Google Doodle: Olympic Hurdles if You're Not at the London Games
Today's Google Doodle, which celebrates track and field at the London Olympics, is a reminder of why only a select few people ever win gold medals.
The doodle, if you haven't been playing it for hours already, is an interactive game, and it's hard until you get the hang of it. You play a hurdler, running down a track. The left and right arrow keys will speed you up. Be ready to hit the space bar on cue. And be ready to have some spreadsheet to pop up on your screen if your boss comes by. Jokes about reduced office productivity are rampant on days such as this.
"Having fun is not wasting time," said Ryan Germick, the Google Doodle team leader. "We always aim to surprise and delight."

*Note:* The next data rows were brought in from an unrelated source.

First-principles data

Formula	Space group	System	Functional	Remark	Result
tetragonal AGGS	I-4	gallium vacancy (VGa)	r2SCAN with HSE06 band edges	further charges may be stable	(−/2−) level relative to the valence band maximum 1.81 eV; (−/2−) level's depth below the conduction band minimum 1.26 eV; (2−/3−) level relative to the valence band maximum 2.02 eV; (2−/3−) level's depth below the conduction band minimum 1.05 eV
orthorhombic Sr<sub>3</sub>BaO<sub>4</sub>	Cmmm	fluorine-on-oxygen substitution (FO), site 4h at 0.26 0 0.5	HSE06	-	(+/0) level relative to the valence band maximum 4.16 eV; (+/0) level's depth below the conduction band minimum 0.01 eV
monoclinic gallium oxide	-	vacancy-titanium pair (VGa–TiGa)	HSE06	-	(+/0) level relative to the valence band maximum 0.64 eV; (+/0) level's depth below the conduction band minimum 3.54 eV; (0/2−) level relative to the valence band maximum 1.69 eV; (0/2−) level's depth below the conduction band minimum 2.49 eV
pyrochlore lanthanum hafnate	-	magnesium-on-lanthanum substitution (MgLa)	HSE06	further charges may be stable	(+/−) level relative to the valence band maximum 0.70 eV; (+/−) level's depth below the conduction band minimum 5.28 eV
hexagonal gallium(II) sulfide	P-6m2	arsenic-on-sulfur substitution (AsS), site 2i at 2/3 1/3 0.15	r2SCAN+rVV10 with HSE06 band edges	-	(0/−) level relative to the valence band maximum 0.50 eV; (0/−) level's depth below the conduction band minimum 1.89 eV
BaHfN2	P4/nmm	Ba vacancy	HSE06	further charges may be stable	(−/2−) level relative to the valence band maximum 0.42 eV; (−/2−) level's depth below the conduction band minimum 1.87 eV
4H-SiC	P63mc	Be on Si's site next to Mg on Si's site	HSE06	at or just beyond a band edge in HSE06	(+/0) level relative to the valence band maximum -0.04 eV; (+/0) level's depth below the conduction band minimum 3.18 eV
orthorhombic SnBa<sub>2</sub>	Pnma	indium-on-tin substitution (InSn)	HSE06	-	(0/−) level relative to the valence band maximum 0.24 eV; (0/−) level's depth below the conduction band minimum 0.12 eV
orthorhombic Ba<sub>4</sub>SeS<sub>3</sub>	Cmmm	potassium-on-barium substitution (KBa), site 4g at 0.24 0 0	DD-RSH-CAM	further charges may be stable	(+/−) level relative to the valence band maximum 0.60 eV; (+/−) level's depth below the conduction band minimum 3.11 eV
monoclinic TaLi<sub>5</sub>O<sub>5</sub>	C2/m	lithium vacancy (VLi), site 2a at 0 0 0	HSE06	-	(0/−) level relative to the valence band maximum 0.84 eV; (0/−) level's depth below the conduction band minimum 4.53 eV
tetragonal AlMg<sub>2</sub>AgSe<sub>4</sub>	I-42m	selenium vacancy (VSe)	r2SCAN+rVV10 with HSE06 band edges	-	(2+/0) level relative to the valence band maximum 0.96 eV; (2+/0) level's depth below the conduction band minimum 1.94 eV; (0/−) level relative to the valence band maximum 2.79 eV; (0/−) level's depth below the conduction band minimum 0.12 eV
Bi6SeO12	R-3	Sn on Bi's site	HSE06	-	(+/0) level relative to the valence band maximum 2.01 eV; (+/0) level's depth below the conduction band minimum 1.02 eV; (0/−) level relative to the valence band maximum 2.70 eV; (0/−) level's depth below the conduction band minimum 0.33 eV
K2NiF4-type ZrBa<sub>2</sub>O<sub>4</sub>	-	chlorine-on-oxygen substitution (ClO), site 4e at 0 0 0.16	r2SCAN with HSE06 band edges	further charges may be stable	(+/0) level relative to the valence band maximum 4.60 eV; (+/0) level's depth below the conduction band minimum 0.01 eV
monoclinic TiSi<sub>2</sub>O<sub>6</sub>	C2/c	neodymium-on-titanium substitution (NdTi)	HSE06	further charges may be stable; 4f levels left out	(0/−) level relative to the valence band maximum 1.11 eV; (0/−) level's depth below the conduction band minimum 4.10 eV
NbOF3	Cmcm	interstitial H	r2SCAN+rVV10 with HSE06 band edges	-	(+/0) level relative to the valence band maximum 4.03 eV; (+/0) level's depth below the conduction band minimum 0.01 eV
tetragonal CdAg<sub>2</sub>SiTe<sub>4</sub>	I-42m	tellurium antisite on the silicon site (TeSi)	r2SCAN+rVV10 with HSE06 band edges	-	(+/0) level relative to the valence band maximum 0.15 eV; (+/0) level's depth below the conduction band minimum 0.96 eV; (0/−) level relative to the valence band maximum 1.00 eV; (0/−) level's depth below the conduction band minimum 0.11 eV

He added that you'd be surprised how hard it is to create a game that people will understand without instructions - and one that can be played by millions of people at once.
Lolo Jones, Kellie Wells and Dawn Harper are among the American hurdlers to watch in London. They may worry about Australia's Sally Pearson, the current world champion, but not about any of us at our computers … or, conceded Germick, anyone at Google.
"There is a fencer here," he said, "and when she saw the doodle of the fencer we had the other day she thought it was her. Other than that, we at Google are more of the nerdy sort."
Is anything else in the works before the Olympics end? Germick turned coy. But he let us in on a little trick: Look at Google's home page for a country where it's already tomorrow - like, say, Japan - if you want to see what's coming.